If the number of copies of a literary work is any indication of its popularity, then the Tale of Sinuhe must have been the prose classic for ancient Egyptian readers. Barring religious texts and formulaic inscriptions, no other work was copied as frequently.

Numerous papyrus fragments and ostraca contain portions of the tale. Two papyri in Berlin’s Staatliche Museen preserve almost the entire text. Dating to the 12th Dynasty (1985–1795 B.C.), the so-called “B manuscript” (shown above) contains 311 lines of elegant hieratic script; the beginning of the story, however, is missing. The “R manuscript,” which dates to the end of the Middle Kingdom (c. 1650), contains 203 lines of the tale, including the beginning. Most modern translations draw predominantly from these two manuscripts while incorporating textual variants from other papyri and ostraca.
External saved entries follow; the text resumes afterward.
Relaxed structures from a DFT study of the Σ5 (210)[001] symmetric tilt grain boundary in diamond-cubic Si

They can include metastable forms and reference structures, such as a clean host or a free molecule. Learned potentials proposed many of the starting structures, and made any amorphous part.

One form of the boundary (Si48), relaxed in r2SCAN:
{"group": "C222_1", "cell": {"a": 5.444, "b": 12.174, "c": 29.277}, "sites": [["Si", "4a", 0.071, 0, 0], ["Si", "4b", 0, 0.2363, 0.75], ["Si", "8c", 0.0692, 0.2028, 0.1618], ["Si", "8c", 0.0702, 0.402, 0.9151], ["Si", "8c", 0.0751, 0.3015, 0.0399], ["Si", "8c", 0.0776, 0.0993, 0.8746], ["Si", "8c", 0.0874, 0.4956, 0.2121], ["Si", "8c", 0.1674, 0.1504, 0.276], ["Si", "8c", 0.1735, 0.451, 0.6491], ["Si", "8c", 0.1761, 0.0496, 0.563], ["Si", "8c", 0.1777, 0.3518, 0.5221], ["Si", "8c", 0.1786, 0.1523, 0.6864], ["Si", "8c", 0.1807, 0.2512, 0.3992]]}

The boundary's supercell (Si144), relaxed in r2SCAN:
144
Lattice="8.1664 6.0868 0 -8.1664 6.0868 0 0 0 29.2771" pbc="T T T"
Si -3.688 4.283 0.515
Si 1.756 4.283 0.516
Si -0.966 10.37 0.515
Si -5.057 6.087 1.162
Si 0.387 6.088 1.162
Si 5.831 6.087 1.162
Si -0.966 1.804 1.809
Si -3.688 7.891 1.809
Si 1.756 7.891 1.809
Si -2.312 3.672 2.329
Si 3.133 3.672 2.328
Si 0.41 9.759 2.329
Si -6.402 5.485 3.006
Si -0.957 5.485 3.006
Si 4.487 5.484 3.006
Si 0.384 1.195 3.648
Si -2.338 7.282 3.648
Si 3.106 7.282 3.648
Si -3.705 3.06 4.113
Si 1.739 3.06 4.113
Si -0.983 9.147 4.113
Si -5.021 4.881 4.832
Si 0.424 4.88 4.832
Si 5.868 4.88 4.832
Si -3.666 6.687 5.529
Si 1.778 6.687 5.528
Si 7.222 6.686 5.529
Si -2.344 2.471 5.9
Si 3.1 2.472 5.9
Si 0.378 8.558 5.899
Si -0.971 4.235 6.618
Si 4.474 4.236 6.618
Si 1.751 10.322 6.619
Si -7.69 6.036 7.374
Si -2.246 6.036 7.373
Si 3.197 6.036 7.373
Si 1.812 1.834 7.722
Si -0.91 7.92 7.721
Si 4.533 7.919 7.721
Si 0 3.213 8.482
Si -2.721 9.3 8.481
Si 2.722 9.3 8.481
Si -1.811 1.834 9.241
Si -4.531 7.919 9.241
Si 0.912 7.919 9.242
Si -3.196 6.035 9.589
Si 2.248 6.035 9.59
Si 7.691 6.036 9.589
Si -4.472 4.235 10.344
Si 0.973 4.235 10.345
Si -1.75 10.322 10.344
Si -3.099 2.471 11.063
Si 2.346 2.471 11.063
Si -0.377 8.558 11.063
Si -7.221 6.686 11.433
Si -1.776 6.686 11.434
Si 3.668 6.686 11.435
Si -5.867 4.879 12.13
Si -0.422 4.879 12.13
Si 5.022 4.879 12.131
Si -1.738 3.059 12.85
Si 3.707 3.059 12.85
Si 0.984 9.146 12.85
Si -0.383 1.194 13.314
Si -3.105 7.28 13.314
Si 2.339 7.281 13.315
Si -4.486 5.484 13.957
Si 0.958 5.484 13.957
Si 6.403 5.484 13.957
Si -3.132 3.671 14.634
Si 2.312 3.671 14.634
Si -0.41 9.758 14.634
Si 0.966 1.803 15.154
Si -1.756 7.89 15.154
Si 3.688 7.89 15.154
Si -5.831 6.087 15.8
Si -0.387 6.086 15.801
Si 5.057 6.086 15.8
Si -1.756 4.282 16.447
Si 3.688 4.283 16.447
Si 0.966 10.37 16.448
Si -0.41 2.415 16.967
Si -3.133 8.502 16.967
Si 2.312 8.502 16.967
Si -4.487 6.689 17.644
Si 0.957 6.689 17.645
Si 6.402 6.689 17.645
Si -3.106 4.892 18.286
Si 2.338 4.892 18.287
Si -0.384 10.979 18.287
Si 0.983 3.027 18.751
Si -1.739 9.114 18.751
Si 3.705 9.114 18.751
Si -5.868 7.294 19.471
Si -0.424 7.294 19.47
Si 5.021 7.293 19.471
Si -7.222 5.488 20.168
Si -1.778 5.487 20.167
Si 3.666 5.487 20.167
Si -0.378 3.615 20.538
Si -3.1 9.701 20.538
Si 2.344 9.702 20.538
Si -1.751 1.851 21.257
Si -4.474 7.938 21.257
Si 0.971 7.938 21.257
Si -3.197 6.138 22.011
Si 2.246 6.138 22.011
Si 7.69 6.137 22.012
Si -4.533 4.254 22.36
Si 0.91 4.254 22.36
Si -1.812 10.34 22.36
Si -2.722 2.874 23.12
Si 2.721 2.874 23.119
Si 0 8.96 23.12
Si -0.912 4.254 23.88
Si 4.531 4.254 23.88
Si 1.811 10.34 23.88
Si -7.691 6.138 24.227
Si -2.248 6.138 24.229
Si 3.196 6.139 24.228
Si 1.75 1.852 24.983
Si -0.973 7.939 24.983
Si 4.472 7.939 24.982
Si 0.377 3.616 25.702
Si -2.346 9.703 25.701
Si 3.099 9.702 25.702
Si -3.668 5.488 26.073
Si 1.776 5.488 26.073
Si 7.221 5.488 26.072
Si -5.022 7.294 26.769
Si 0.422 7.294 26.769
Si 5.867 7.294 26.769
Si -0.984 3.028 27.489
Si -3.707 9.115 27.489
Si 1.738 9.114 27.489
Si -2.339 4.893 27.953
Si 3.105 4.893 27.953
Si 0.383 10.98 27.952
Si -6.403 6.69 28.595
Si -0.958 6.69 28.596
Si 4.486 6.69 28.595
Si 0.41 2.416 29.273
Si -2.312 8.503 29.273
Si 3.132 8.503 29.273

The cleaved cell (Si48), relaxed in r2SCAN with forces of up to 0.11 eV/Å left:
48
Lattice="5.4442 0 0 -2.7221 6.0868 0 0 0 42.2771" pbc="T T F"
Si 4.192 2.355 6.951
Si 4.578 0.205 7.769
Si 0.727 4.05 7.977
Si 2.39 2.446 8.55
Si 1.012 0.543 9.168
Si -0.406 4.808 9.883
Si 3.638 3.001 10.484
Si -0.384 1.191 11.013
Si 0.984 5.455 11.672
Si 2.311 3.625 12.325
Si 0.95 1.782 12.871
Si -0.387 6.062 13.499
Si -1.748 4.246 14.136
Si -0.413 2.387 14.688
Si 3.671 0.575 15.352
Si 2.338 4.863 15.978
Si 0.984 3.001 16.465
Si 2.297 1.178 17.183
Si -1.783 5.46 17.871
Si -0.38 3.591 18.248
Si 3.691 1.826 18.968
Si 4.965 0.024 19.722
Si 0.907 4.229 20.07
Si 2.718 2.848 20.829
Si -0.916 4.23 21.589
Si 0.469 0.024 21.942
Si 1.746 1.825 22.69
Si 0.373 3.591 23.409
Si 1.775 5.459 23.796
Si 3.136 1.179 24.478
Si -0.991 2.999 25.189
Si 3.103 4.859 25.687
Si 1.763 0.577 26.311
Si 0.396 2.389 26.971
Si 1.744 4.238 27.529
Si 0.394 6.059 28.151
Si 4.484 1.789 28.794
Si 3.106 3.62 29.365
Si -0.98 5.445 29.962
Si 0.411 1.186 30.614
Si 1.768 3.021 31.233
Si 0.347 4.822 31.797
Si 4.469 0.543 32.401
Si 3.159 2.37 33.089
Si -0.902 4.262 33.727
Si -2.563 5.869 34.305
Si 1.283 2.026 34.495
Si 0.903 4.17 35.326

The cleaved cell (Si48), relaxed in r2SCAN with forces of up to 0.11 eV/Å left:
48
Lattice="5.4442 0 0 -2.7221 6.0868 0 0 0 42.2771" pbc="T T F"
Si -0.178 3.217 7.073
Si 1.212 1.374 7.4
Si 3.552 1.776 7.985
Si 2.271 6.078 8.448
Si 0.976 4.127 8.979
Si 2.339 2.447 9.87
Si 0.915 0.606 10.331
Si -0.366 4.876 10.835
Si 3.761 3.071 11.619
Si -0.377 1.21 12.19
Si 0.965 5.476 12.727
Si 2.35 3.683 13.404
Si 1.008 1.821 13.98
Si -0.363 6.081 14.591
Si -1.735 4.288 15.241
Si -0.378 2.431 15.779
Si 3.712 0.607 16.433
Si 2.366 4.899 17.087
Si 1.009 3.039 17.564
Si 2.33 1.214 18.265
Si -1.749 5.499 18.97
Si -0.351 3.627 19.348
Si 3.719 1.861 20.059
Si 4.996 0.063 20.818
Si 0.938 4.266 21.166
Si 2.746 2.881 21.924
Si -0.888 4.264 22.682
Si 0.499 0.059 23.038
Si 1.776 1.86 23.79
Si 0.399 3.626 24.502
Si 1.8 5.493 24.887
Si 3.168 1.213 25.58
Si -0.959 3.038 26.288
Si 3.123 4.893 26.777
Si 1.784 0.605 27.406
Si 0.436 2.426 28.065
Si 1.783 4.28 28.633
Si 0.403 6.085 29.254
Si 4.495 1.816 29.858
Si 3.163 3.663 30.46
Si -0.929 5.487 31.118
Si 0.371 1.197 31.691
Si 1.775 3.014 32.257
Si 0.467 4.834 32.967
Si 4.567 0.64 33.616
Si 2.907 2.254 34.168
Si -1.408 4.491 34.374
Si 0.932 0.55 35.204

A third major copy, dating to the reign of Ramesses II (1279–1213 B.C.), is housed in Oxford’s Ashmolean Museum. This version of Sinuhe’s tale—found in the tomb of one Senndjem, one of the many burials in the workers’ cemetery at Deir el-Medina—was preserved on both sides of a limestone ostracon, measuring over 8 inches tall and about 3.5 feet long. Containing 130 fragmented lines of hieratic script, it is one of many copies of the text produced during the New Kingdom period (1550–1069 B.C.), a time when master scribes and their apprentices, unable to afford expensive rolls of papyrus, dutifully copied fragments of Sinuhe’s story onto potsherds and ostraca. Sennedjem must have been very fond of the tale of an Egyptian official’s adventures abroad and triumphant return to the land of his birth, for it accompanied him to his tomb.